Previous U-17 World Cup record: This is Guinea's fifth appearance at the U-17 World Cup. Their best result in the competition yet was at the inaugural edition in 1985, held in China, when they finished fourth. Since then, Guinea have not managed to progress beyond the group stage in three appearances in 1989, 1995 and 2015. Having gained some confidence with their showing in the 2017 U-17 AFCON, Guinea would be backing themselves to reach the knockout stage in India.
Key players: Djibril Toure lit up the U-17 AFCON and finished as tournament top scorer with six goals. Toure is one the youngest players at the U-17 World Cup and is expected to replicate his form from the AFCON.
The elephant in the room, of course is Germany. The European powerhouse, after enjoying great success with their defensive and gritty brand of football through the ages, implemented plans that were a paradigm shift after the 2002 World Cup final loss to Brazil. Jurgen Klinsmann and Joachim Loew not only changed how Germany played the game, bringing in a stylish, fast-paced and attacking football, but also changed the entire football setup in the country. Numerous youth academies integrated with both the Bundesliga and the national team were set up and talent was scouted on a widespread scale. It was considered, that Germany, once famous for its great strikers, had stopped producing its goal scorers. But with time, Klinsmann and Loew's plans bore fruit and young players burst into the scenario.
Mesut Ozil, Thomas Mueller, Toni Kroos, Bastian Schweinsteiger, Sami Khedira are stars now and Germany are world champions. They no longer need a classical number 9 striker. They have plenty who could dribble, pass and score with equal measure. Just one look at Germany's senior squad which won the recently concluded Confederations Cup in Russia, and you would know their foundations are strong and their future secure. The average age of the squad was 23.8 years, captained by 24-year-old Julian Draxler and spearheaded by 21-year-old Timo Werner.
Their U-17 squad is following in footsteps of their seniors. Germany finished third at the 2017 U-17 European Championships, losing to eventual champions Spain in the semi-final, on penalties no less. Their captain Jann-Fiete Arp scored seven goals in the tournament, which included a record-breaking 13-minute hat-trick against Bosnia and Herzegovina in the group stages, and is one of the players to watch out for in the World Cup as well. Just this last weekend, 17-year-old Arp, who plays for German club Hamburger SV, made history when he played against Werder Bremen and consequently became the first player born after 2000 to appear in the Bundesliga.
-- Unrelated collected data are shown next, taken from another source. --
Calculated properties

Compound, Space group, Method, ΔHf [eV/atom]
Na2VBr2Cl2, Cmmm, r²SCAN+U, -1.7
NiFeSiO4, Imma, r²SCAN+U, -2.1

{"formula": "CaReO4", "sg": "I41/amd", "xc": "r2SCAN", "maximum atomic magnetic moment μ_max [μ_B]": 0.33, "saturation magnetization [T]": 0.00, "energy advantage of parallel spin alignment over the best alternative arrangement [meV per magnetic atom]": -15}
{"formula": "rhombohedral CoMn3Mo2N6", "sg": "R3m", "xc": "r2SCAN", "maximum atomic magnetic moment μ_max [μ_B]": 3.85, "saturation magnetization [T]": 0.00, "energy advantage of parallel spin alignment over the best alternative arrangement [meV per magnetic atom]": -176}
{"formula": "monoclinic NiIrGe2", "sg": "P21/c", "xc": "r2SCAN+rVV10", "atomic volume [Å^3/atom]": 14}
{"formula": "hexagonal PtReN2", "sg": "P-6m2", "xc": "r2SCAN", "formation energy [eV per atom]": -0.2}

Previous U-17 World Cup record: It might come as a surprise to some, but Germany have never won the U-17 World Cup. Their best result in the competition was at the inaugural edition in 1985, when they finished Runners-up. In addition to that, they have a couple of third place finishes in 2007 and 2011. In the former, Toni Kroos was judged as the best player at the tournament and awarded the Golden Ball. It won't be a surprise if we saw a player from the current German U-17 squad become a star in the not-so-distant future.
Key Players: All eyes will be on Germany's skipper and striker Arp. Having already impressed at the U-17 Euros, he is one of Germany's most exciting young prospects. If he has another good tournament, his credentials and quality will be bolstered further and big European clubs could come calling.
Riding on their impressive U-17 Euro display, Germany would be hoping to win their first U-17 World Cup this time around. They are without doubt the team to beat in Group C, which might not be the 'group of death', but, with its spirited members, just might be the group full of life.